What is being asked =>
Each line from the one containing "(1 0 0)-oriented rutile-type" to the end of the listing below should be output exactly; no other line is wanted.

┏━━

DFT (PBE) predicts that Sc4AlN5 (R-3m) (remark: doubtful: it includes the strain energy of another functional's geometry) has a ΔH_f of -1.76 eV/atom.
PBE+U predicts that K2Na2Mn3O6 (P-1) has a ΔH_f of -1.79 eV/atom.
WC predicts that Nb2LiNaO6 (R3) has a ΔH_f of -2.63 eV/atom.
DFT (PBEsol) gives CuPt-ordered Ga2AsSb (R3m) a ΔH_f of -0.19 eV/atom.
PET-OMat-S (machine-learned potential) gives PdSn4 (Ccce) a ΔH_f of -0.24 eV/atom. Experiment gives it a formation enthalpy of -135 kJ/mol, or -0.2798 eV/atom.
WC gives Ga2SrAs2 (P2_1/c) (remark: doubtful: it includes the strain energy of another functional's geometry) a ΔH_f of -0.66 eV/atom.
SevenNet-l3i5 (machine-learned potential) gives SnGe2SiO8 (Pmmm) a ΔH_f of -1.74 eV/atom.
PET-MAD-S 1.6 (machine-learned potential) predicts that W2S3Se (Cm) (remark: doubtful: it includes the strain energy of another functional's geometry) has a ΔH_f of -0.85 eV/atom.
DFT (PBEsol) predicts that Tl2ClI (R-3m) has a ΔH_f of -0.89 eV/atom.
PET-OMAD-S (machine-learned potential) predicts that InAl7P5As3 (Cm) has a ΔH_f of -0.47 eV/atom.
r2SCAN+rVV10+SOC gives SnWS4 (P3m1) (remark: doubtful: it includes the strain energy of another functional's geometry) a ΔH_f of -0.51 eV/atom.
DFT-LDA gives Cd2As2O5 (P-3m1) (remark: doubtful: it includes the strain energy of another functional's geometry) a ΔH_f of -1.11 eV/atom.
Calculations on aluminum as a solute on the (111) face of copper (Cu) (Fm-3m) (stepped (557) surface, unreconstructed, close-packed {100}-faceted steps, 12.4 Å terraces, atomic Al adsorbed at fcc terrace sites 7.6 Å apart parallel to the step) with PBEsol (remark: not checked against measurements; on a coarse k-mesh) yield an E − E(adatom at its most stable terrace site) of 0.03 eV.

Compound, Symmetry, System, Method, Formation energy [eV]
orthorhombic Cd2Zn2S3Se, "Pmm2, orthorhombic", "neutral cadmium vacancy (VCd) (next to 2 S and 2 Se), 32 atoms per supercell, pure elements as reference", MACE-MPA-0+D3(BJ) (machine-learned potential), 2.53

S4 V1 W1 [C2/m], 2D sheet, 4 layers / PBE+rVV10L / mean density of states in a window of roughly ±0.2 eV centred on EF: 0.493 states/eV per atom
(1 0 0)-oriented rutile-type WO2 surface, 7.5 Å film / revPBE / mean density of states in a window of roughly ±0.2 eV centred on EF: 0.407 states/eV per atom
(1 0 0)-oriented Au1 Bi1 Cu1 surface [P4/nmm], 10.5 Å film / GGA-PBEsol / mean density of states in a window of roughly ±0.2 eV centred on EF: 0.366 states/eV per atom
Co [Fm-3m], (111) surface, 4.0 Å film / GGA-PBEsol / mean density of states in a window of roughly ±0.2 eV centred on EF: 0.773 states/eV per atom / spin polarisation near the Fermi level: -58.20 % / largest atomic spin magnetic moment: 1.662 μ_B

Simulation summary

r²SCAN+rVV10 run on bare (111)-oriented rhodium surface, surface Rh atom (bonded to 9 Rh, and to Cl and Ti of the adsorbate; 0.1 Å above the adsorbate-free surface's top heavy atom; one of 2 alike) beside the adsorbed product of the step TiCl4 → TiCl3* + Cl*, surface concentration Γ = 1.01 nm⁻² (remark: the product may have lower forms) finished: minimum Rh–Rh bond length = 2.65 Å, Rh-Rh bond length (max) = 2.77 Å, Rh–Cl(ads) bond length = 2.44 Å, Rh–Ti(ads) bond length = 2.87 Å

┗━━

Response to this exercise =>
(1 0 0)-oriented rutile-type WO2 surface, 7.5 Å film / revPBE / mean density of states in a window of roughly ±0.2 eV centred on EF: 0.407 states/eV per atom
(1 0 0)-oriented Au1 Bi1 Cu1 surface [P4/nmm], 10.5 Å film / GGA-PBEsol / mean density of states in a window of roughly ±0.2 eV centred on EF: 0.366 states/eV per atom
Co [Fm-3m], (111) surface, 4.0 Å film / GGA-PBEsol / mean density of states in a window of roughly ±0.2 eV centred on EF: 0.773 states/eV per atom / spin polarisation near the Fermi level: -58.20 % / largest atomic spin magnetic moment: 1.662 μ_B

Simulation summary

r²SCAN+rVV10 run on bare (111)-oriented rhodium surface, surface Rh atom (bonded to 9 Rh, and to Cl and Ti of the adsorbate; 0.1 Å above the adsorbate-free surface's top heavy atom; one of 2 alike) beside the adsorbed product of the step TiCl4 → TiCl3* + Cl*, surface concentration Γ = 1.01 nm⁻² (remark: the product may have lower forms) finished: minimum Rh–Rh bond length = 2.65 Å, Rh-Rh bond length (max) = 2.77 Å, Rh–Cl(ads) bond length = 2.44 Å, Rh–Ti(ads) bond length = 2.87 Å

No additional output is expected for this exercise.